The insurers put us onto the repairers themselves who (finding it under a sheaf of paper it seemed) said that all the other iPods they had been sent had been mended, so they would be doing ours next. Not exactly encouraging, but at least the end seemed to be in sight.
Anyway the week or so passed, and still no iPod. So another call to the insurers. This time the woman on the line herself rang the repairers, who told her – guess what – that they were waiting for a part. Our response to this was that we had waited quite long enough already, so how about just sending a new one? We only do that, she replied, after you have waiting 28 days, and we haven’t quite got to that point.
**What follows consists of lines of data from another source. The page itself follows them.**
{"formula": "Sn2F3Cl", "sg": "P2_13", "case": "Cl-site Br, 1 in 4", "xc": "r2SCAN", "lattice parameter a [Å]": 7.885, "average nearest-neighbor distance at the 15-coordinate dopant site [Å]": 3.307, "ΔV/V (per-atom volumes) [%]": 2.196}
{"formula": "Al3V12Ge", "sg": "Pmmm", "case": "neutral vacancy on the vanadium sublattice (site 3 of 5), 32-atom cell", "xc": "HSE06", "near-Fermi-level density of states (DOS, window half-width ≈ 0.4 eV) [states/eV per atom]": 0.876}
{"formula": "SrCuO6I", "sg": "P312", "case": "(11-20) surface, 7.7 Å film", "xc": "r2SCAN", "total magnetic moment per atom [μB/atom]": 0.07}
{"formula": "VCdO3", "sg": "Pnma", "case": "(1 0 0) facet, 14.3 Å film", "xc": "r2SCAN", "E_vac − E_VBM [eV]": 3.99}
{"formula": "In7YP8", "sg": "P4/mmm", "case": "far pair", "xc": "PET-MAD-S 1.6 (machine-learned potential)", "defect–defect interaction energy (negative if attractive) [eV]": -0.258}
{"formula": "CrNa3SiCO7", "sg": "P2_1/m", "xc": "HSE06", "calculated band gap [eV]": 4.26}
{"formula": "ZnBeMgTe3", "sg": "P3m1", "case": "(11-20) facet, 8.5 Å film", "xc": "HISS+SOC", "remark": "doubtful: it includes the strain energy of another functional's geometry", "surface energy per unit area [J/m²]": 0.29}
{"formula": "Al6GaP6As", "sg": "R3m", "case": "neutral vacancy on the Al sublattice (site 3 of 6), 42-atom cell, from the pure elements", "xc": "r2SCAN+D3(BJ)", "energy of formation [eV]": 5.49}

First-principles data

With r2SCAN's bands fitted to HSE06's (with spin-orbit coupling), we obtain for Li₂MgH₄ in Cmmm (temperature: 600, bands: hse06, doping: 21) a band gap (+) or band overlap (−) of the band structure used, in HSE06 with SOC of 5.03 eV.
First-principles data

At the rVV10 level, Sn2O3 (R-3) shows an electron effective mass of 1.20 m_0.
crystal & symmetry & case & functional & result \\
\hline
ordered In$_{0.2}$Ga$_{0.8}$Sb & Imm2 & - & PET-OMAD-S (machine-learned potential) & lowest Γ-point phonon frequency excluding acoustic modes (imaginary reported as negative) 37.23 cm^-1 \\
Co$_{2}$AlGe$_{2}$ & P$\bar{3}$m1 & (0001) biaxial strain, ε$_{∥}$ = +2%, ε$_{⊥}$ = 0 & PET-OMat-S (machine-learned potential) & lowest Γ-point phonon frequency excluding acoustic modes (imaginary reported as negative) 130.8 cm^-1 \\
KAlO$_{2}$ & Pna2$_{1}$ & - & HISS & lowest Γ-point phonon frequency excluding acoustic modes (imaginary reported as negative) 68.13 cm^-1 \\
Sr$_{3}$PbO$_{4}$ & Amm2 & (100) in-plane biaxial strain of +1.5% & DFT-r2SCAN & lowest Γ-point phonon frequency excluding acoustic modes (imaginary reported as negative) -118.7 cm^-1; mean clamped-ion dielectric constant 4.769; zero-frequency electronic refractive index (directional average) 2.184 \\
SrNbSbO$_{6}$ & Cm & - & DFT-r2SCAN & lowest Γ-point phonon frequency excluding acoustic modes (imaginary reported as negative) 107.5 cm^-1; mean clamped-ion dielectric constant 3.659; zero-frequency electronic refractive index (directional average) 1.913 \\
Ag$_{3}$In$_{2}$ & P$\bar{3}$m1 & - & DFT-PBEsol & lowest Γ-point phonon frequency excluding acoustic modes (imaginary reported as negative) 57.46 cm^-1 \\
Ba2ZnPb & Fm-3m & - & SevenNet-0 (machine-learned potential) & lowest Γ-point phonon frequency excluding acoustic modes (imaginary reported as negative) 32.55 cm^-1 \\
Y3Zn2Ga & P4/mmm & - & DFT-r2SCAN & lowest Γ-point phonon frequency excluding acoustic modes (imaginary reported as negative) 82.56 cm^-1 \\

Crystal, Symmetry, Case, Functional, Remark, Result
tetragonal ordered Ag5Ga0.5Al2.5F14, #83, "(001)-oriented surface, slab: large", the study of adsorption in HSE06+D4 (starting from r2SCAN+rVV10's structures), on one of two sides that nearly tie, E_ads of CO (HSE06+D4) -0.86 eV
Ac2MgTiS6, P21/c, "(010) surface, slab: large", the study of adsorption in HSE06+D4 (starting from r2SCAN+rVV10's structures), -, E_ads of CO (HSE06+D4) -0.65 eV
Na2ZrSnTe4, P2/c, "(10-1) surface, slab: large", the study of adsorption in HSE06+D4 (starting from r2SCAN+rVV10's structures), -, E_ads of CO (HSE06+D4) -0.81 eV
monoclinic rhenium bromide (ReBr3), #11, "(10-1)-oriented surface, slab: large", the study of adsorption in HSE06+D4 (starting from r2SCAN+rVV10's structures), -, E_ads of CO (HSE06+D4) -0.38 eV
tetragonal aluminum tungsten oxide (Al2WO6), #136, "(110)-oriented surface, slab: large", the study of adsorption in HSE06+D4 (starting from r2SCAN's structures), -, E_ads of CO (HSE06+D4) -0.66 eV
monoclinic AgCuSiS3, #9, "(010)-oriented surface, slab: large", the study of adsorption in HSE06+D4 (starting from r2SCAN's structures), -, E_ads of CO (HSE06+D4) -0.41 eV
2H-Ge0.5Si0.5, -, "(21-30)-oriented surface, slab: large", the study of adsorption in HSE06+D4 (starting from r2SCAN's structures), -, E_ads of CO (HSE06+D4) -0.68 eV
monoclinic Pt8PTe7, #8, (001)-oriented surface, the study of adsorption in HSE06+D4 (starting from r2SCAN's structures), on one of two sides that nearly tie, E_ads of CO (HSE06+D4) -0.26 eV; hydrogen adsorption energy minus CO adsorption energy from HSE06 with the D4 dispersion correction -0.06 eV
{"compound": "Mg₂SnPCl₃", "space_group": "P4/mmm, No. 123", "method": "PET-MAD-S 1.6 (machine-learned potential)", "remark": "without LO-TO splitting", "highest phonon wavenumber at q = 0 (without LO–TO splitting) [cm⁻¹]": 272}
{"compound": "magnesium tin nitride (MgSnN₂)", "space_group": "P3m1, No. 156", "method": "DFT-PBEsol", "remark": "without LO-TO splitting", "highest phonon wavenumber at q = 0 (without LO–TO splitting) [cm⁻¹]": 658}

Q: What does r2SCAN on HSE06 geometries give for substitutional indium neighboring a native silicon interstitial in Si (charge 0, spin 1/2, about Cs symmetry, nucleus: Si with 4 Si at 2.35 to 2.37 Å, 2.8 Å from the atom with the most spin) (remark: probably depends on the cell's size)?
A: The atomic spin population (Voronoi partitioning) is 0.010 electrons.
Simulation summary

SrMgSn2 [P4/mmm] by DFT-r2SCAN -> reflectance (450 nm) 63 %, reflectance (550 nm) 67 %, reflectance (633 nm) 71 %, reflectance (650 nm) 72 %
Y2GaSi3 [Imm2] by DFT-r2SCAN -> reflectance (450 nm) 50 %, reflectance (550 nm) 55 %, reflectance (633 nm) 56 %, reflectance (650 nm) 56 %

DFT results

We ran AM05 on TaHfSi2O7 in C2 and found that its volume is 11.7 Å³ per atom.
When ZnCuPb2O4 in P4/mmm is calculated with DFT-PBEsol, the calculated band gap is 0.00 eV.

{"formula": "film of a-Zn₀.₉Y₀.₁O₁.₀₅ on InAlAs₂", "xc": "r2SCAN with hybrid band edges", "remark": "a learned potential made the glass; this method failed its lab check", "conduction-band offset ΔEc (Zn₀.₉Y₀.₁O₁.₀₅ relative to InAlAs₂) [eV]": -0.605, "valence-band offset ΔEv (barrier for holes) [eV]": 2.457}
{"formula": "Ta₂O₅(111) (B-type pentoxide type) with an Au(111) overlayer", "observed": "Au on Ta2O5: Schottky barrier for electrons = 1.6 eV (film, 298 K, gas-anodized oxide, Schottky emission)", "xc": "r2SCAN+rVV10 with HSE06 band edges", "Ec − EF at the interface [eV]": 1.72}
When Sr2TiBiO6 (space group P4/mmm) is calculated with MACE-MPA-0 (machine-learned potential), the formation energy is -2.52 eV per atom.
We ran r2SCAN+rVV10 on PtSe4W (space group P2/m) and found that its density of states within about 0.2 eV of the Fermi level is 0.499 states/eV per atom.
When S3SeTe2Zn6 (space group P31m) is calculated with revPBE+D3, the formation energy is -0.66 eV per atom.
When NTi ((110)-plane biaxial strain: +2%) is calculated with PBEsol, the density of states within about 0.2 eV of the Fermi level is 0.419 states/eV per atom, the mean Fermi velocity is 7.028 10⁵ m/s, the energy relative to the unstrained cell is 13.52 meV/atom and the mean in-plane stress, positive in tension is 11.60 GPa.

Calculated properties

## α-cristobalite SiO$_2$(101) at a single-silanol coverage of 4.9 groups/nm², etch step (*O)SiF3 + SF4(g) → *OSF3 + SiF4(g) (SF4 breaking the last Si-O back bond; once the site has reacted with 2 HF), 1.63 nm² cell
r²SCAN+rVV10 results
remark: not checked against measurements
adsorption energy ΔE$_{ads}$ of the unreacted species (more negative = more strongly bound): -0.55 eV
ΔE$_{rxn}$ with reactants and products at infinite separation: 0.17 eV
energy of the separated products relative to the separated reactants for the best site found: -0.31 eV
relative energy of the adsorbed product state (separated reactants = 0): -0.15 eV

We ran HSE06+D3 on Ba3Lu2Au2O5 [I4/mmm] and found that its volume is 19.4 Å3/atom.
When rhombohedral Ca4UO5 [R-3m] is calculated with r2SCAN+U, the theoretical E_gap is 0.00 eV.
When hexagonal RbHg3 [P6_3/mmc] (non-spin-polarized) is calculated with r2SCAN, the density is 8.61 g/cc, the cohesive energy per atom is 0.77 eV/atom and the total DOS at the Fermi energy is 0.51 per eV per atom.
When tetragonal EuBiO3 [P4/nmm] is calculated with r2SCAN+rVV10, the density is 8.51 g/cc, the cohesive energy per atom is 4.96 eV/atom and the total DOS at the Fermi energy is 0.10 per eV per atom.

Simulation summary

- orthorhombic rubidium protactinium tin sulfide (RbPaSnS₄) in Imma: r²SCAN+rVV10 CBM effective mass 4.70 m_0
DFT results

compound & space group & case & experiment & theory & remark & EA [eV] \\
\hline
(11-20) rhombohedral Zn3Cd2S2Se3 surface & R3m, rhombohedral & 6.0 Å film & - & PBEsol & - & 3.9 \\
monoclinic calcium pyrovanadate (Ca2V2O7) & C2/m, monoclinic & (110)-oriented surface, 11.2 Å film & - & HISS & - & 2.8 \\
(001) monoclinic AlNaSe2 surface & C2/m, monoclinic & 16.9 Å film & - & r2SCAN & - & 3.3 \\
SnHfO4 & - & film, in (001) orientation,, about 10 Å thick (on the ordered crystal's own axes) & - & r2SCAN & - & 4.1 \\
(010) monoclinic LaBrI2 surface & P21/m, monoclinic & 11.4 Å film & - & HSE06 & - & 3.1 \\
PbSnS2 & Pmmn & (100) surface, 8.2 Å film & - & PBEsol & - & 3.5 \\
(100) orthorhombic calcium metaplumbate surface & - & 5.9 Å film & - & r2SCAN+rVV10 & - & 4.6 \\
(100) tetragonal Cu2CaGeSe4 surface & I-42m, tetragonal & 9.1 Å film & - & LDA & - & 3.9 \\
(100) tetragonal AlIn2AsSb2 surface & I-4m2, tetragonal & 8.8 Å film & - & r2SCAN+rVV10 & - & 3.9 \\
cadmium dibromide (CdBr2) & - & 2D slab & - & PBEsol+D3(BJ) & - & 3.4 \\
(010) monoclinic Mg3S2Se surface & Cc, monoclinic & 6.1 Å film & - & LAK & - & 2.9 \\
(001) orthorhombic CdBaS2 surface & Pnma, orthorhombic & 20.7 Å film & - & LDA & - & 4.1 \\
rhombohedral strontium titanium trioxide (SrTiO3) & R-3, rhombohedral & (11-20)-oriented surface, 5.4 Å film & SrTiO3 (Pm-3m): electron affinity 3.9 eV & PBEsol & - & 2.4 \\
(110) tetragonal RhSbO4 surface & I41md, tetragonal & 11.6 Å film & - & HISS+SOC & - & 5.1 \\
monoclinic germanium ditelluride (GeTe2) & C2/c, monoclinic & (001)-oriented surface, 20.1 Å film & - & HSE12s & doubtful: this k-mesh is coarse for a metal & 4.9 \\
(100) tetragonal Mg5STe4 surface & I-4m2, tetragonal & 9.0 Å film & - & r2SCAN & doubtful: the cells may differ in a second way, such as a distortion that only some of them made, so their differences needn't come from the stated change & 3.0 \\
(11-20) rhombohedral Pb2STe surface & R3m, rhombohedral & 12.8 Å film & - & PBEsol & - & 3.5 \\
(11-20) rhombohedral Sc2PBi surface & R-3m, rhombohedral & 3.8 Å film & - & r2SCAN+SOC & - & 4.0 \\
orthorhombic bismuth indate (BiInO3) & Pnma, orthorhombic & (001)-oriented surface, 8.4 Å film & - & PBEsol & - & 3.0 \\
(11-20) trigonal CoSrO6At surface & P312, trigonal & 5.2 Å film & - & SCAN & - & 5.3 \\
KBaHgSb & F-43m & (110) surface, 11.6 Å film & - & PBEsol & - & 2.1 \\
(11-20) trigonal Mg5CaAs4 surface & P-3m1, trigonal & 4.3 Å film & - & r2SCAN+D4 & - & 3.1 \\
(010) monoclinic BiSrO2Cl surface & P21/m, monoclinic & 8.4 Å film & - & LDA & - & 2.6 \\
(11-20) hexagonal Li6AsSb surface & P-6m2, hexagonal & 4.5 Å film & - & mBEEF & - & 2.3 \\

Computed values

At the r2SCAN+rVV10 level, Bi(TeO3)I in P21/c shows a density of 6.81 g/cm³, an energy above competing phases of -5 meV/atom and a cohesive energy of 3.62 eV/atom. According to HSE06, Ag2Cr2O7 in P-1 has a calculated band gap of 2.45 eV.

rutile germanium dioxide (P4_2/mnm, #136), substitutional N on the O site (NO), defect charge of -1 by DFT-PBEsol => N–Ge distance to the 3 nearest Ge neighbors 1.84 Å, N–Ge stretching force constant for the 3 nearest Ge neighbors 15.7 eV/Å², nearest-neighbor N–O distance 2.48 Å, N–O stretching force constant for the nearest O atom 6.6 eV/Å²
zinc-blende GeSi (F-43m, #216), N at an interstitial site (N_i), ordered structure, -1 charge state by DFT-HSE06 (remark: from a small supercell, whose images affect the defect strongly) => nitrogen–germanium separation for the 2nd to 3rd closest neighbouring germanium atoms 3.19 Å, bond-stretching force constant between nitrogen and each of its 2nd to 3rd closest germanium atoms 0.8 eV/Å²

Simulation summary

Ta2RuCoSi2 in R-3m, (11-20) surface, 7.8 Å film by BEEF-vdW => density of states within about 0.2 eV of the Fermi level 0.786 states/eV per atom
monoclinic Sr<sub>2</sub>HfPtO<sub>6</sub> in C2/m, #12, bismuth on the hafnium site, 1 of 4 replaced by SCAN+rVV10 => net spin moment of the cell 1 μB, largest spin moment on one atom 0.136 μB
HSEsol predicts that the (010) surface of MgCd3SSe3 (Cm) (10.6 Å film) has a theoretical bandgap energy of 2.56 eV.
r2SCAN+SOC predicts that Zr<sub>Ta</sub> (next to 10 Co and 2 Rh) in Ta<sub>3</sub>RhCo<sub>8</sub> (P2/m) (1 in 6) (remark: doubtful: it includes the strain energy of another functional's geometry) has a substitution energy E<sub>sub</sub> of 0.28 eV.
PBEsol+DMFT gives Fe<sub>Cu</sub> in stannite-type Cu<sub>2</sub>CdSnTe<sub>4</sub> (25% Fe) a maximum dynamically screened moment of a d shell in the paramagnetic state of 2.848 Bohr magnetons and an instantaneous d-shell moment (maximum over sites) of 2.917 Bohr magnetons.
r2SCAN+SOC predicts that VW<sub>2</sub>GeSi<sub>5</sub> (I4mm) has a density of states N(E) averaged over approximately E<sub>F</sub> ± 0.4 eV of 0.246 states/eV per atom.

{"compound": "monoclinic CdAsO2Cl", "space_group": "P21/m, no. 11", "method": "PBEsol", "remark": "doubtful: two programs disagree under PBEsol", "lowest optical phonon frequency at Γ (imaginary shown as negative) [cm⁻¹]": -144.5}
{"compound": "rhombohedral Ba2NF", "space_group": "R-3m, no. 166", "method": "r2SCAN", "lowest optical phonon frequency at Γ (imaginary shown as negative) [cm⁻¹]": 53.96}
{"compound": "tetragonal LaNi2Ge2", "space_group": "I4/mmm, no. 139", "method": "r2SCAN", "lowest optical phonon frequency at Γ (imaginary shown as negative) [cm⁻¹]": 22.54}
{"compound": "tetragonal CuAl2BiSe2", "space_group": "I-4m2, no. 119", "method": "r2SCAN", "lowest optical phonon frequency at Γ (imaginary shown as negative) [cm⁻¹]": 49.21, "directionally averaged lattice thermal conductivity κL at 300 K [W/(m K)]": 7.749, "phonon thermal conductivity κph in the plane normal to c at 300 K [W/(m K)]": 9.096, "κl,avg (300 K, no isotope scattering) [W/(m K)]": 7.797}
{"compound": "rhombohedral Cu3AsSe3S", "space_group": "R3m, no. 160", "system": "pressure: 2 GPa", "method": "r2SCAN", "lowest optical phonon frequency at Γ (imaginary shown as negative) [cm⁻¹]": 61.73}
{"compound": "orthorhombic YScN2", "space_group": "Pmmn, no. 59", "system": "+1.5% (001) biaxial strain", "method": "r2SCAN", "remark": "doubtful: two programs disagree under PBEsol", "lowest optical phonon frequency at Γ (imaginary shown as negative) [cm⁻¹]": 49.15}
{"compound": "NiAs-type chromium(II) selenide", "method": "MACE-MPA-0 (machine-learned potential)", "remark": "not the ground state", "lowest optical phonon frequency at Γ (imaginary shown as negative) [cm⁻¹]": 109.0}
{"compound": "BAl2As2Sb", "space_group": "Pm", "method": "MACE-MPA-0 (machine-learned potential)", "lowest optical phonon frequency at Γ (imaginary shown as negative) [cm⁻¹]": 63.59}
{"compound": "tetragonal AlB2P2As", "space_group": "I-4m2, no. 119", "method": "SevenNet-l3i5 (machine-learned potential)", "lowest optical phonon frequency at Γ (imaginary shown as negative) [cm⁻¹]": 152.4}
{"compound": "SrSi2-type barium disilicide", "system": "+0.5% [001] uniaxial strain", "method": "vdW-DF3-opt2", "lowest optical phonon frequency at Γ (imaginary shown as negative) [cm⁻¹]": 55.97}
{"compound": "chalcopyrite ZnGeSb2", "space_group": "I-42d", "system": "-1.5% biaxial strain in the (001) plane", "method": "PBEsol", "lowest optical phonon frequency at Γ (imaginary shown as negative) [cm⁻¹]": 46.38}
{"compound": "cubic Hf4GeSn3", "space_group": "P-43m, no. 215", "system": "lattice parameters set to Pb4GeSn3 values", "method": "HSE06", "lowest optical phonon frequency at Γ (imaginary shown as negative) [cm⁻¹]": 39.77}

* Li2ZrHgCd2 (P4/mmm): linear response in r2SCAN electron-phonon coupling parameter λ_el-ph 0.49
* Nb2W (Cmme): linear response in PBEsol electron-phonon coupling parameter λ_el-ph 0.82
* BaRh2C (P4/mmm): linear response in PBEsol electron-phonon coupling parameter λ_el-ph 0.44
* ScPd3H (Pm-3m): linear response in PBEsol electron-phonon coupling parameter λ_el-ph 0.06
* Zr2CS MAX phase (P63/mmc): linear response in PBEsol electron-phonon coupling parameter λ_el-ph 0.14
* La7Lu (Fm-3m): linear response in PBEsol electron-phonon coupling parameter λ_el-ph 1.29
* YCo2BeSi (P4/mmm): linear response in PBEsol electron-phonon coupling parameter λ_el-ph 0.30
* Rh2CuH3 (P-3m1): linear response in PBEsol electron-phonon coupling parameter λ_el-ph 0.36
* LiSn (P2/m): linear response in PBEsol electron-phonon coupling parameter λ_el-ph 0.50
* epsilon-ZrH2 (I4/mmm): linear response in PBEsol electron-phonon coupling parameter λ_el-ph 0.19
* KYPt2As2 (P63/mmc): linear response in PBEsol electron-phonon coupling parameter λ_el-ph 1.03
* La3AlO (Pm-3m): linear response in PBEsol electron-phonon coupling parameter λ_el-ph 0.30
* LiAuSn (P63/mmc): linear response in PBEsol electron-phonon coupling parameter λ_el-ph 0.61
* Ba4AuHgSb2 (P4/mmm): linear response in PBEsol electron-phonon coupling parameter λ_el-ph 0.78
* PdAg3 (I4/mmm): linear response in PBEsol electron-phonon coupling parameter λ_el-ph 0.09
* La2Cu (Pnma): linear response in PBEsol electron-phonon coupling parameter λ_el-ph 0.95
Computed values

## Al₄ScYN₆ in Pm
HSE06 results
remark: doubtful: it includes the strain energy of another functional's geometry
enthalpy of mixing ΔH_mix from the P2/m end members YSc₅N₆ and YAl₅N₆: 93.93 meV/atom

## Al₂Sc₃YN₆ in Pm
r²SCAN results
remark: doubtful: it includes the strain energy of another functional's geometry
enthalpy of mixing ΔH_mix from the P2/m end members YSc₅N₆ and YAl₅N₆: 84.09 meV/atom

* Mg2 S5 Zn3 in I-4m2, (100) facet, 3.9 Å thick film: DFT-r2SCAN ionization energy 6.60 eV
* ScGeBiTe4 in R3m, sheet, 1 layer: r2SCAN+rVV10 (remark: doubtful) ionization energy 6.01 eV
* Ga2 In1 P2 Sb1 in Imm2, (010) facet, 4.1 Å thick film: mTASK ionization energy 4.19 eV
* As2 K5 Rb1 in P3m1, (11-20) facet, 11.5 Å thick film: DFT-HSE06 ionization energy 2.48 eV
* CaAgBi in P63mc, (10-10) surface, 8.3 Å film: DFT-r2SCAN ionization energy 4.25 eV
* strontium selenate in I4_1/a, (001) facet, 6.1 Å thick film: DFT-r2SCAN ionization energy 7.48 eV
* Al1 Ga1 N2 in P3m1, (11-20) facet, 4.7 Å thick film: DFT-PBEsol ionization energy 5.51 eV
* As2 Cd1 Sr2 in Cmc2_1, (100) facet, 4.4 Å thick film: DFT (LDA) ionization energy 2.91 eV
* perovskite YRuO3, (001) facet, 10.2 Å thick film: DFT-HSE06 (remark: doubtful: a missing or small moment may come from starting with too little spin, or none) ionization energy 4.47 eV
* Cd2 O1 Te1 in I-42d, (110) facet, 4.1 Å thick film: TM ionization energy 5.69 eV
* MgAl2GeN4 in I-42m, (100) surface, 9.0 Å film: DFT-HSE06 ionization energy 6.62 eV
* silicon diarsenide, neutral Si vacancy (site 1 of 2) in a sheet, periodic cell with 48 atoms: DFT (LDA) ionization energy 4.95 eV
* In3 P1 Sb2 in Cm, (010) facet, 6.7 Å thick film: DFT-PBEsol ionization energy 4.66 eV
* strontium orthogermanate in P2_1/m, (100) facet, 10.8 Å thick film: DFT-r2SCAN ionization energy 5.92 eV
* Cu2 O2 S2 Sr2 Zn1 in I4/mmm, (100) facet, 7.9 Å thick film: DFT-r2SCAN ionization energy 4.17 eV
* O8 Sr2 Zr3 in C2/m, (110) facet, 11.2 Å thick film: DFT-r2SCAN ionization energy 5.80 eV
* Cd2 Ge1 Se4 in I-42m, (101) facet, 5.2 Å thick film: HISS ionization energy 6.89 eV
* Sn2 Sr1 Te3 in C2/m, (010) facet, 20.5 Å thick film: DFT-HSE06 ionization energy 5.08 eV
* Ga1 In1 Se1 Te1 in P6_3mc, atomically thin sheet, 3 ML: HSE06+D3 (remark: doubtful) ionization energy 6.09 eV
* carborundum in R3m, atomically thin sheet, 3 ML: r2SCAN+rVV10 (remark: doubtful) ionization energy 4.63 eV; vs lab value: SiC (phase not stated): ionisation energy = 6.5 eV (approximate value)
* Hf1 O6 Pb2 Ru1 in I4/m, (100) facet, 8.5 Å thick film: DFT-HSE06 ionization energy 5.66 eV
* Ba1 Li1 P1 in P6_3/mmc, (11-20) facet, 9.0 Å thick film: vdW-DF3-opt2 ionization energy 3.15 eV
* InGaAsSb in P2221, (110) surface, 17.3 Å film: PBEsol+D3(BJ) ionization energy 4.55 eV
* Al1 B1 N2 in R3m, (11-20) facet, 4.3 Å thick film: LAK ionization energy 5.00 eV
* barium hafnium sulfide in R-3c, (10-10) facet, 6.1 Å thick film: DFT-PBEsol ionization energy 5.67 eV
* I3 In1 Mn1, (110) surface slab, ca. 8 Å thick, in the ordered crystal's own setting, outermost I sites occupied by Br: DFT (LDA) ionization energy 5.73 eV
* diphosphorus trisulfide in Pmn2_1, atomically thin sheet, 3 ML: rVV10 ionization energy 6.13 eV
* F5 K1 Rb4 in I4/m, (100) facet, 8.8 Å thick film: rev-vdW-DF2 ionization energy 5.59 eV
* Mo2 S3 Se1 in Pmc2_1, atomically thin sheet, 1L: r2SCAN+D3(BJ) (remark: doubtful) ionization energy 6.19 eV
* CsAgCl2 in P4/nmm, (001) surface, 9.7 Å film: DFT-r2SCAN ionization energy 5.50 eV
* Al1 In1 N4 Sc2 in P4mm, (110) facet, 8.9 Å thick film: DFT-HSE06 ionization energy 4.39 eV
* Al4 Ga1 N5 in I-4, (100) facet, 7.0 Å thick film: TASK ionization energy 5.70 eV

At this point the pushy middle class ask to speak to the manager. But his story turned out to be even worse. No, he said, they never provide a new instrument if your old one is reparable, and – by the way – because Apple is a world wide organisation the spare parts take a very long time to come. If we weren’t happy with this, then we could call it a day and they would refund us the remaining term of our insurance premium.
At this point, I should confess that we had already bought our way out of trouble – that is, bought a new iPod, or more precisely two new iPods. The first one from Amazon gave up the ghost after a couple of weeks, so was sent back – and the second we acquired from the local Apple store (who do claim to have a new for old policy when things go wrong).
When we shared this piece of information with him, the insurance manager congratulated us and said that that was exactly what he would have done. After all, he said, you don’t want to be without your iPod.
When the insurance company man himself is recommending that you just buy a new one – then, I'm afraid, you know that their policy wasn’t worth it.